French citizens’ climate convention proposes 110 speed limit
The French Citizens’ Climate Convention has presented 150 proposals to the Minister for Ecological and Solidarity Transition, Elisabeth Borne. Among them, a speed limit of 110 km/hour on highways, which is a sensitive matter in France. Their aim is to reduce greenhouse gas emissions by 40% by 2030.
The convention is made up of 150 citizens drawn by lot, aged between 16 and 80, from all regions of France. It was an idea of French President Emmanuel Macron to try to respond to the ‘gilets jaunes’ crisis. He will have to provide an “initial response” to the 150 citizens on 29 June.
It remains to be seen what measures the French government will adopt. The financing of the measures is the least completed point of their work.
Nevertheless, they have adopted a synthesis comprising 78 possibilities. From an ecological tax on wealth to the reinforcement of the tax on financial transactions, among the most supported orientations.
The car, which is responsible for more than half of all transport emissions in France, is the subject of quite a few proposals in the report. A kilometer allowance and a ban on city centers for the most emitting vehicles, for example.
Another proposal is to reduce the speed on highways from 130 to 110 km/hour, a shocking measure for a large number of French people. This would reduce emissions, save fuel, and reduce fatalities. Speeds on regional roads have already been reduced to 80 km/hour, a measure that was met with fierce opposition.
Cleaner vehicle fleet
New legislation should enable the transition to a cleaner vehicle fleet. The convention proposes, among other things, to ban sales of new high-emitting vehicles (more than 110 g of CO₂/km) from 2025.

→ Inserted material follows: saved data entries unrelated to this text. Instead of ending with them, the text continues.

Surrogate-model predictions

β-Si3N4 in P63/m, nearest-neighbour configuration of Zr at a site normally held by Si and a single C atom replacing N by ML-predicted HSE06 -> binding energy (positive if they attract) (Fermi level at the valence band's top) -0.3 eV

Estimates for ideal, clean interfaces

{"compound": "TaSi2(10-11) [P6422]/CoPt(101) [P4/mmm] stack", "method": "ML-predicted r2SCAN+rVV10", "work per unit area to separate the interface into two free surfaces [J/m2]": 3.88}
{"compound": "V5Si3(100) [I4/mcm]/CdO(100) [Fm-3m] stack", "method": "ML-predicted r2SCAN+rVV10", "remark": "this method failed a lab check: work of separation", "work per unit area to separate the interface into two free surfaces [J/m2]": 3.7}
{"compound": "TmMg(110) [Pm-3m]/Hf2Si(101) [I4/mcm] stack", "method": "ML-predicted r2SCAN+rVV10", "work per unit area to separate the interface into two free surfaces [J/m2]": 2.66}
{"compound": "P213 CoSi(100) on Fd-3m LiZn(100)", "method": "ML-predicted r2SCAN+rVV10", "work per unit area to separate the interface into two free surfaces [J/m2]": 2.64}
{"compound": "Ti2AlC(0001) [P63/mmc]/Ag3PSe4(010) [Pmn21] stack", "method": "ML-predicted r2SCAN+rVV10", "remark": "this method failed a lab check: work of separation", "work per unit area to separate the interface into two free surfaces [J/m2]": 3.13}
{"compound": "Pnma Co2Si(101) on P63/mmc Ru(10-10)", "method": "ML-predicted r2SCAN+rVV10", "work per unit area to separate the interface into two free surfaces [J/m2]": 5.44}
{"compound": "ThTe(110) [Pm-3m]/CuAlSe2(110) [I-42d] stack", "method": "ML-predicted r2SCAN+rVV10", "remark": "this method failed a lab check: work of separation", "work per unit area to separate the interface into two free surfaces [J/m2]": 1.26}
{"compound": "Cu(100) [Fm-3m]/SrGa4(101) [I4/mmm] stack", "method": "ML-predicted r2SCAN+rVV10", "work per unit area to separate the interface into two free surfaces [J/m2]": 2.49}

Surrogate-model predictions

{"compound": "film of Cs2TeCl6(100) on trigonal GeO2(01-11)", "method": "ML-estimated r2SCAN+rVV10", "work of separation [J/m²]": 0.4}
{"compound": "film of δ-NbN(100) on MgSe2(100)", "method": "ML-estimated r2SCAN+rVV10", "remark": "this method failed a lab check: work of separation", "work of separation [J/m²]": 1}
{"compound": "Fm-3m Rh(110) on Fm-3m LaTe(100)", "method": "ML-estimated r2SCAN+rVV10", "work of separation [J/m²]": 2.9}
{"compound": "I-4 ZnGa2Te4(100) on P21/c TlAsS2(001)", "method": "ML-estimated r2SCAN+rVV10", "work of separation [J/m²]": 0.3}
{"compound": "film of CoPt(001) on Ba2TiO4(001)", "method": "ML-estimated r2SCAN+rVV10", "remark": "this method failed a lab check: work of separation", "work of separation [J/m²]": 0.5}
{"compound": "F-43m ZnS(110) on Fm-3m Rb2O(110)", "method": "ML-estimated r2SCAN+rVV10", "work of separation [J/m²]": 1}
{"compound": "film of Pt3Te4(0001) on NaHoS2(0001)", "method": "ML-estimated r2SCAN+rVV10", "remark": "this method failed a lab check: work of separation", "work of separation [J/m²]": 0.4}
{"compound": "film of ErAs(100) on Th2N2Te(102)", "method": "ML-estimated r2SCAN+rVV10", "remark": "this method failed a lab check: work of separation", "work of separation [J/m²]": 1}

Interest-free loans for the purchase of a clean vehicle should make it easier to buy them. In addition, they want to increase the bonuses for low-polluting vehicles, while “very strongly” reinforcing the penalties for those who pollute.
Bikes, trains, and planes
Apart from the car, the citizens’ convention makes many other proposals concerning mobility. For example, they want to increase the bicycle fund from 50 to 200 million euros per year to finance cycle paths. They also propose to limit travel by employees and civil servants, by introducing one day of teleworking per week.
To increase train use, VAT on tickets should be reduced from 10% to 5,5%. Massive investment in infrastructure and a shift from truck to rail or inland waterway transport.
Finally, they wish to limit the “harmful effects” of air transport. Between now and 2025, they want to gradually phase out domestic flights on routes where “there is a low-carbon alternative that is satisfactory in terms of price and time”.
A moratorium on the construction of new airports and the extension of existing ones by strengthening the French aviation eco-contribution should discourage air travel.
Many measures not related to mobility have also been included in the report. The convention also wants to significantly limit energy consumption in public, private, and industrial places. With the obligation to comprehensively renovate buildings by 2040, for example, or the banning of heated terraces.
On the energy side, it is proposed to encourage the participation of citizens, businesses, associations, and local authorities in renewable energy projects, as well as the development of self-consumption.
Environmental education and the fight against the artificialisation of soils are also proposed. The idea of reducing working hours from 35 to 28 hours was rejected.
Food is no exception to the proposed measures, with the reduction in meat consumption, in addition to more organic farming. They also want to eliminate overfishing and develop environmentally friendly and rational aquaculture farms.
Three key measures are to be proposed to the French people in a referendum: the amendment of the preamble and article 1 of the Constitution to include consideration for the environment, the introduction into French law of the crime of “ecocide” and the speed limit on highways.